Trump’s plan doesn’t entirely add up, and even economists in his own Republican Party complain that debt would soar and he could cause a recession. But Trump’s plan is tangible, almost like something you can hold. Voters know what he stands for, what he plans to do and what his vision is (something about making America great again).
What is Hillary Clinton’s economic plan? I conducted an informal poll in the Yahoo Finance newsroom, staffed by people who read news stories all day long and know a lot about what’s going on. A sampling of answers:
“Aw, geez.”
“I shouldn’t talk with my mouth full.”
“Whatever Obama’s plan is.”
“Help us with student debt?”
“She hasn’t come out with one yet, has she?”
“Infrastructure. More infrastructure.”
“Cut taxes?”
“Make sure unions get a fair shake. Is that right?”
“I have no idea.”
Clinton actually has a far more detailed economic plan than Trump does, with plenty of good ideas. Her website features 18 specific policy proposals on the economy, including more infrastructure spending, debt-free college for underprivileged kids, higher taxes on the wealthy, new fees on banks and fresh ways to boost small businesses.
But her economic agenda is about as exciting as a binder filled with think-tank papers, and if she has an overarching economic vision, she hasn’t communicated it with any zeal whatsoever. Clinton considers herself a champion of the underdog, as she tried to convey during her nominating speech at the Democratic National Convention this summer. But she’s also an elitist who gets paid millions in speaking fees and spends more time hobnobbing with millionaire donors than with ordinary people. If Clinton has a populist bent, it is largely lost in her small-ball economic agenda and her unwillingness to muster conviction.

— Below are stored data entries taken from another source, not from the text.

Calculated properties

Compound  Space group  experiment  Method  Remark  Top optical phonon [cm⁻¹]
AgCN  No. 160  highest zone-centre phonon = 2164 cm⁻¹ (powder, infrared spectroscopy)  rVV10  without LO-TO splitting  2156
TaPt2  Immm  -  LDA  without LO-TO splitting  176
Computed values

Pb1 S4 Sn3 (Pm-3m, #221) was studied in MS2 (remark: doubtful: it includes the strain energy of another functional's geometry), where its energy relative to the composition-weighted average of PbS and SnS in their Fm-3m forms equals 5.655 meV atom⁻¹. Pb3 S4 Sn1 (Pm-3m, #221) was studied in MS2 (remark: doubtful: it includes the strain energy of another functional's geometry), where its energy relative to the composition-weighted average of PbS and SnS in their Fm-3m forms equals 5.176 meV atom⁻¹.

It’s a huge missed opportunity for Clinton, because Trump has essentially ceded the ground of serious economic policy to her. His sound-bite economic plan has been shredded by mainstream economists. Planks such as slashing taxes on the wealthy and squandering billions trying to build a wall against Mexico or round up illegal immigrants are political nonstarters. Yet Americans still say a stagnant economy is their top concern, and one reason Trump remains competitive in the presidential race is because he seems to be the candidate most impassioned about those falling behind. His remedies could do those same people more harm than good, but he sure knows how to brand a plan.
What could Clinton do differently? Plenty. She could join a majority of economists in defending free trade, as she did not so long ago. Instead of flip-flopping on deals such as the Trans Pacific Partnership, which she used to support but no longer does, she could explain with authority why such deals are in our interest and back it up with new ways to help those disenfranchised by trade and present a small number of big ideas for making America the world’s most desirable economy (again). She could steal Trump’s good idea about growth: Set a target of 4% annually and declare it a national priority akin to winning a war. And then demand that we change the rules so every talented émigré in the world wants to come to America, and can.
Given Washington’s inability to accomplish anything, it might not matter that much who gets elected in November. But many of Clinton’s economic ideas are generally accepted concepts that have been banging around inside the Beltway for years. If she wants a chance to put them into action, she first needs to brand her economic plan and sell it like, well, a Trumpian pitchman. Before anybody votes for her plan, they have to know she has one.